Throughout the years, my parents told me to do my best at everything I do and to have fun while doing those activities, thus planting balance into my life. Because I didn’t work throughout high school, my parents would always say “school is your work” and “school comes first”. They definitely made sure to remind me to have fun while working hard. When it came to school I pushed myself to get the grades I wanted and knew my parents were expecting. No, I wasn’t a straight “A” student; however, all my grades were “A’s” and “B’s”. I was inducted into the national honor society, along with my school’s Fin-esse society (another honor society yet with higher qualifications). I graduated summa-cum laude with a 4.2 GPA, along with already finished college classes. I walked across the stage with many medals from all of my accomplishments. I succeeded all this while at the same time balancing my extracurricular activities and time with friends. Along with school, I was involved in numerous sports and activities. My participation was in the marching, concert, and jazz bands. In these bands I was first saxophone and section leader. I played softball and lifted for my weightlifting team. My point is that while having fun within these groups, I balanced successes and hard work. In the future, because I know happiness doesn’t come free, I need the ability to balance home life with work life. One may say living with this value means not living up to one’s full potential because your full focus isn’t on succeeding.

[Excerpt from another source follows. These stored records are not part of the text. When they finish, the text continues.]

With GGA-PBE, we obtain for tetragonal BiCaCs [#129] a mean atomic volume of 46 Å^3/atom.
With r²SCAN, we obtain for hexagonal Sn$_2$Cu$_2$VTi [#194] a net spin moment of 0.0 Bohr magnetons per atom.
With r²SCAN, we obtain for hexagonal Pt$_3$BaB$_2$ [#191] a crystal density of 13.61 g/cm^3, a cohesive energy of the solid of 5.67 eV/atom and a density of states at the Fermi energy of 0.347 per eV per atom.
Calculations on triclinic NiLiF$_3$ [#1] with r2SCAN+rVV10 yield a net spin moment of 0.2 Bohr magnetons per atom.
With GGA-PBE, we obtain for hexagonal Ga$_3$TiSc$_5$ [#182] a formation energy per atom of -0.5 eV/atom.
Calculations on Mo3O8Cl2 [P1] with r2SCAN+rVV10 yield a net spin moment of 0.0 Bohr magnetons per atom.
Calculations on hexagonal NiFeSi [#194] with r²SCAN yield a net spin moment of 0.0 Bohr magnetons per atom.
With HSE, we obtain for triclinic MnLi$_2$SiO$_4$ [#1] a Heyd–Scuseria–Ernzerhof (HSE06) energy gap E$_g$ of 4.73 eV.
Calculations on tetragonal Ni$_4$Y$_3$B$_4$C$_3$ [#139] with GGA-PBE yield a calculated band gap E$_g$ of 0.0 eV.
With r2SCAN+rVV10, we obtain for hexagonal TiSm$_3$Sb$_5$ [#193] (remark: 4f moments left out) a net spin moment of 0.0 Bohr magnetons per atom.
With r2SCAN+U, we obtain for monoclinic CrAgF$_3$ [#15] a formation energy per atom of -2.1 eV/atom.
With HSE, we obtain for orthorhombic BiAgCa$_2$S$_4$ [#65] a calculated band gap E$_g$ of 1.4 eV.
With GGA-PBE, we obtain for Ti3BeBO [Cmcm] a shear modulus of 135.1 GPa and a modulus of elasticity of 325 GPa.
Calculations on tetragonal GaIr$_2$Nb$_2$Sb [#122] with HSE yield a calculated band gap E$_g$ of 1.0 eV.
With constrained RPA (on r2SCAN's bands without spin), we obtain for wolframite WNiO$_4$ (bands: r2scan) a cRPA Hubbard U for the frontier d bands of 2.7 eV, an intra-atomic exchange parameter J$_{cRPA}$ for the frontier d states of 0.47 eV, a U_cRPA/W for the frontier d states of 2.50 and an interionic electron-transfer cost normalised to the hopping-induced spread of the orbitals of 3.27.
With r²SCAN, we obtain for hexagonal AuYbAs [#186] (no spin) a crystal density of 11.40 g/cm^3, a cohesive energy of the solid of 3.75 eV/atom and a density of states at the Fermi energy of 0.12 per eV per atom.
Calculations on zircon-type NbBO$_4$ with GGA-PBE yield a bulk modulus B of 251 GPa.
With r2SCAN+rVV10, we obtain for monoclinic CuF2 [P21/c] a crystal density of 4.98 g/cm^3, an energy above the convex hull of competing phases of -210 meV atom⁻¹ and a cohesive energy of the solid of 3.82 eV/atom. In the lab, it shows a density of 4.85 g/cm³ and a cohesive energy of 3.55 eV per atom (heats of formation).
With r²SCAN, we obtain for Rb2SiTe3 [C2/m] a net spin moment of 0.0 Bohr magnetons per atom.
With HSE, we obtain for KSnAs [P-43m] a calculated lowest direct bandgap of 1.28 eV.
Calculations on rhombohedral Co$_4$Ag$_3$O$_8$ [#166] with r²SCAN yield a calculated band gap E$_g$ of 0.0 eV.
Calculations on tetragonal La$_2$CsI$_4$Br [#140] with HSE06+D3 yield a calculated band gap E$_g$ of 0.7 eV.
Calculations on orthorhombic NiCsO$_2$ [#63] with r2SCAN+rVV10 (remark: the magnetic order is undecided) yield a maximum on-site magnetic moment of 0.63 μ_B and a μ$_{0M}$ of 0.00 T.
Calculations on cubic Mg$_3$Tm [#221] with r²SCAN (remark: 4f moments left out) yield a net spin moment of 0.0 Bohr magnetons per atom.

Simulation summary

Bi3Ir3O11 (Pn-3, #201) by r2SCAN => electrons per atom (filled shells, O 2p) 4.9, band centre from the Fermi level (filled shells, O 2p) -4.55 eV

Steadiness and stability is the ability to stand strong and endure change either good or bad. I know I can’t control everything that is thrown at me. Life is beyond our control. Life is never free from disruption or frustrations. Life throws curveballs every now and then like a pitcher in baseball. Thinking about this makes me remember growing up as a military child. Deployment is rather hard on couples let alone children. The parent is gone for long stretches of time-mine typically nine months out of the year. Sometimes one’s deployment could even be extended. Every couple of years we would be moved somewhere new. Switching schools constantly, making new friends, moving and doing it all over again. I know change. Watching my family deal with sudden changes-such as those above-really has made a significance in my life. I want the strength to face the ever-changing flow of life as I know change-no matter what we do-will befall. Some say those who are described as stable can be sensitive when it comes to criticism and they have a hard time saying “No”.
Overall, we all value at least one thing in life whether we know it or not. My main values reflect who I am today. Understanding your own personal values allows you to understand yourself better.